### TASK DIRECTIONS
From the text below on changing output precision in C, list every variable declared inside the body of the format_width function, leaving out its parameters, and give the type of each.

I believe what you are looking for is a way to dynamically change the precision of the output without having to hardcode it.

If you have access to a c99 compiler, you can generate format strings by using snprintf like:

char* format_width(double x, unsigned prec) {
  int fmt_size = snprintf (NULL, 0, "%%.%ulf", prec);
  char* fmt_string = malloc(fmt_size + 1);
  snprintf(fmt_string, fmt_size + 1, "%%.%ulf", prec);
  
  int out_size = snprintf (NULL, 0, fmt_string, x);
  char* out_string = malloc(out_size + 1);
  snprintf(out_string, out_size + 1, fmt_string, x);
  
  free(fmt_string);
  return out_string;
}

Usage could be something like

int main() {   
    double number;
    unsigned prec;
   
    printf("Enter a number: ");  
    
    // reads and stores input
    scanf("%lf", &number);
    
    printf("Enter precision: ");  
    
    // reads and stores precision
    scanf("%u", &prec);
    
    char* result = format_width(number, prec);
    // displays output
    printf("You entered: %s", result);
    
    free(result);
    
    return 0;
}

Demo


Optimizing allocations

In order to avoid too many allocations, one could make use of a buffer of reasonable size to generate the format specifier. For example, it is very unlikely that the fmt_string will ever exceed 15 characters, so we can optimize that part.

It may also be possible that the user already knows the maximum size of input they may ever receive, so we can allow them to pass in the out_string buffer (which is assumed to be large enough to contain the result)

### DATASET EXCERPT
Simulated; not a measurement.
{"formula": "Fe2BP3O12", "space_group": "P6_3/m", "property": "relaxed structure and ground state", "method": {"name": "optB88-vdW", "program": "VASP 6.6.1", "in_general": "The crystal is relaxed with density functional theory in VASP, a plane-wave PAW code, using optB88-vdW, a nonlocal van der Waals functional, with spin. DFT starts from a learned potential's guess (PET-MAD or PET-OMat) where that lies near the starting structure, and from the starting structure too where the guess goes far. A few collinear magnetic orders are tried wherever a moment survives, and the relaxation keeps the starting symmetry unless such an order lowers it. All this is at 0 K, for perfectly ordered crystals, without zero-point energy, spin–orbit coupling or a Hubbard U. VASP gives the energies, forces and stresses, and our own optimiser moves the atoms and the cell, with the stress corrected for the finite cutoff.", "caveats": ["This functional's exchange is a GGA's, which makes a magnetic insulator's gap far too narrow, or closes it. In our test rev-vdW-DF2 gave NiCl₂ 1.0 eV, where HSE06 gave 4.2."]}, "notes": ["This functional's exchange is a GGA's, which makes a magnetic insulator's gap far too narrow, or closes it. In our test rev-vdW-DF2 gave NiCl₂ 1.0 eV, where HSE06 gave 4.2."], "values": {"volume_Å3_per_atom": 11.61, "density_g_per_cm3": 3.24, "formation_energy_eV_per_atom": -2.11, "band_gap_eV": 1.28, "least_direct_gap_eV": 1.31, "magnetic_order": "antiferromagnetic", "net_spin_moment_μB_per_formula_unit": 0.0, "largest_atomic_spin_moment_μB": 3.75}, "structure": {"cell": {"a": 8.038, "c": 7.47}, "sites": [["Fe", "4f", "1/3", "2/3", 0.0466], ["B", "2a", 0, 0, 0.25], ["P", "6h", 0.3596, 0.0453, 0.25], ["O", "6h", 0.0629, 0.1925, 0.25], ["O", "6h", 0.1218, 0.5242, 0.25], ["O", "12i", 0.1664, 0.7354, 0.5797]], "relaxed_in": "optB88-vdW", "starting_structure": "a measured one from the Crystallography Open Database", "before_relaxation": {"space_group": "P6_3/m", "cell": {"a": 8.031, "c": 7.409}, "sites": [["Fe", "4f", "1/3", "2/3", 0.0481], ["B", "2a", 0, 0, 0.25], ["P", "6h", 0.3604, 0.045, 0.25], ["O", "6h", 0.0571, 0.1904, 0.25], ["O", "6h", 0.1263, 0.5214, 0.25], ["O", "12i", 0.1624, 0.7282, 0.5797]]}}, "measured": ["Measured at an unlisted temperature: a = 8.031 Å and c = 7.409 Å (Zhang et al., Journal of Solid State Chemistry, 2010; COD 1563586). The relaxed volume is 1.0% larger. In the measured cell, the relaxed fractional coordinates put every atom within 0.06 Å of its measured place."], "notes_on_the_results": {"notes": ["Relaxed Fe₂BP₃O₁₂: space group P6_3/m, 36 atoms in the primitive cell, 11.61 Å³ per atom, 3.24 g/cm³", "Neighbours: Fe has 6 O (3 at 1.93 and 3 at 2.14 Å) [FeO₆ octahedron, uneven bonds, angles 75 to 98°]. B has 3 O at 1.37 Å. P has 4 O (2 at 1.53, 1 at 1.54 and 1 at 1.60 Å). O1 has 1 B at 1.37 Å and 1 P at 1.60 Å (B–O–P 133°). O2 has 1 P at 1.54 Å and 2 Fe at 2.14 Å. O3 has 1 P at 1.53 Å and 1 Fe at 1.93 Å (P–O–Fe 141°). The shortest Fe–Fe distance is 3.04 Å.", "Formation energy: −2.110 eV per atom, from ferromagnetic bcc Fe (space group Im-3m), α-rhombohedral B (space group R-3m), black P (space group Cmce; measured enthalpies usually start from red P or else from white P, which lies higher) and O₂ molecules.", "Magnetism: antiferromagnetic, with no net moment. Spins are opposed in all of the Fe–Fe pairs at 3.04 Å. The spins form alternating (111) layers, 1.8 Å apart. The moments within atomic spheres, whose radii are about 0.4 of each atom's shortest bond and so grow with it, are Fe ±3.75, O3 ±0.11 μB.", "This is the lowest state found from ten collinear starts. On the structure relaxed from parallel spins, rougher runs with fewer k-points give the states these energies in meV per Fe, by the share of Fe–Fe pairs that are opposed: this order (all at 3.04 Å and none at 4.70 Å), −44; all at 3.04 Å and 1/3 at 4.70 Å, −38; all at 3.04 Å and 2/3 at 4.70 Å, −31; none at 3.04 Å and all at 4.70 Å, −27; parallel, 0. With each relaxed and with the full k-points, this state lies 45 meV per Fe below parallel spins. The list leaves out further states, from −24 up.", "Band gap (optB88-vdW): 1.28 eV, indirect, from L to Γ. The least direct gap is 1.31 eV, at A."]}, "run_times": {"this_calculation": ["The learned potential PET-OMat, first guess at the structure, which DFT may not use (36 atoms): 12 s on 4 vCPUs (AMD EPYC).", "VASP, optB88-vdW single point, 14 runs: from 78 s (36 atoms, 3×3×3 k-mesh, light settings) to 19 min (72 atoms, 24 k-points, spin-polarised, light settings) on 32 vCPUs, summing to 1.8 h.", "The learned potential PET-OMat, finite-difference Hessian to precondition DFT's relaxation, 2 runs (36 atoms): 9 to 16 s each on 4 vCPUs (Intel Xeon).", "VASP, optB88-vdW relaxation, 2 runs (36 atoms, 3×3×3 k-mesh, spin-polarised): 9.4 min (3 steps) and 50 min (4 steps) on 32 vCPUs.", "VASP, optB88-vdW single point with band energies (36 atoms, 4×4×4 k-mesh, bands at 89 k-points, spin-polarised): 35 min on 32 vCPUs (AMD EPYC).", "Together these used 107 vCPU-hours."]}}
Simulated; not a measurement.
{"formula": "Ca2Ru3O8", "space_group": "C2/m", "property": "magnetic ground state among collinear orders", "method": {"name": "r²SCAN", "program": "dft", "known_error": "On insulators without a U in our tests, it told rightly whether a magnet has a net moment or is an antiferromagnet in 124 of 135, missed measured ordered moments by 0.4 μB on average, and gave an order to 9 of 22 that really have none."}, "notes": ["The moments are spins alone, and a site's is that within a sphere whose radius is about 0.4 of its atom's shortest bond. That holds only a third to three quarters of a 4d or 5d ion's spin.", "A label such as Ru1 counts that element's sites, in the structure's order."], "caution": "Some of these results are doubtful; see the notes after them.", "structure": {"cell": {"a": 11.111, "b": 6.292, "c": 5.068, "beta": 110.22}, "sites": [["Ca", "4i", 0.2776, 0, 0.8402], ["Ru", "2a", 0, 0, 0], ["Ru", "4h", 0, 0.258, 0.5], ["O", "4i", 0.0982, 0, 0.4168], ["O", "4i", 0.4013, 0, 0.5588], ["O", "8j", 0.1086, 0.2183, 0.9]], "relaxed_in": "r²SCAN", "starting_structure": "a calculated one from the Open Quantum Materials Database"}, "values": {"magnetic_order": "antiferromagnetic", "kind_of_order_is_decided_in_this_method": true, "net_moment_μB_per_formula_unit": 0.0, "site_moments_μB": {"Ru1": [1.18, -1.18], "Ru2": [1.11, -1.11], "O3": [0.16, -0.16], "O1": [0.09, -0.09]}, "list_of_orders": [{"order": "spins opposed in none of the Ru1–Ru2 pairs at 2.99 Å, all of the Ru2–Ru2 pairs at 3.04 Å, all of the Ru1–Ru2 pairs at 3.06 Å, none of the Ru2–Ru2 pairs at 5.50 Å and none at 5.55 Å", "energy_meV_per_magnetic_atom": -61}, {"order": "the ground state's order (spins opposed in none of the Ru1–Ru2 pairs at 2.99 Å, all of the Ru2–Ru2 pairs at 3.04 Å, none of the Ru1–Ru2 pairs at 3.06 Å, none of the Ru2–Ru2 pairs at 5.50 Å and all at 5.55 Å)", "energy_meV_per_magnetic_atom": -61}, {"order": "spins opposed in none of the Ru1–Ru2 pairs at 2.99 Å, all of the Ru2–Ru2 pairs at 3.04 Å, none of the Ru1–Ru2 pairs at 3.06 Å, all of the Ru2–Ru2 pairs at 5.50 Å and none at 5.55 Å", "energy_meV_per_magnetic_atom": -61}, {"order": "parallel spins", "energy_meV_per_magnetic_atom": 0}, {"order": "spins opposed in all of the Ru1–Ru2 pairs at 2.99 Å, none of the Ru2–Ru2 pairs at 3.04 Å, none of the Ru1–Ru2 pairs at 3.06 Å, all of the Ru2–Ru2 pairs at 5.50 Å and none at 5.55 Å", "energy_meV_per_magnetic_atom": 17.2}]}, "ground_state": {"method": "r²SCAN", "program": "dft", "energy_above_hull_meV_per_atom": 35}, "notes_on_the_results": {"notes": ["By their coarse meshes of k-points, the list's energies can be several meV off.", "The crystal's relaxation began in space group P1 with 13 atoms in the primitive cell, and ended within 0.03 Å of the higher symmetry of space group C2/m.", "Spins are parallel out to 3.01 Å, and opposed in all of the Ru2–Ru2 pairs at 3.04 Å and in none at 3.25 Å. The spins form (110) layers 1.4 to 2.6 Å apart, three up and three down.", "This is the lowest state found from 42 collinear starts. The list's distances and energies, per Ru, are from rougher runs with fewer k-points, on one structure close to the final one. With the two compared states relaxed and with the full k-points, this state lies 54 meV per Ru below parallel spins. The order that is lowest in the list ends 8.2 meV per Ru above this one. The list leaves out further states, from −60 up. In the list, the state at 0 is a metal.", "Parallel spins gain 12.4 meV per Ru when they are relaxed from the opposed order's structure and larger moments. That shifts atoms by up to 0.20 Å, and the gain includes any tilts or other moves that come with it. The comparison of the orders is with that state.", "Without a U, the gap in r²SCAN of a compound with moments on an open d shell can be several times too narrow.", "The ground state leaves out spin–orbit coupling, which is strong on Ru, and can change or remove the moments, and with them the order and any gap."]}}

### THE ANSWER
- fmt_size: int
- fmt_string: char*
- out_size: int
- out_string: char*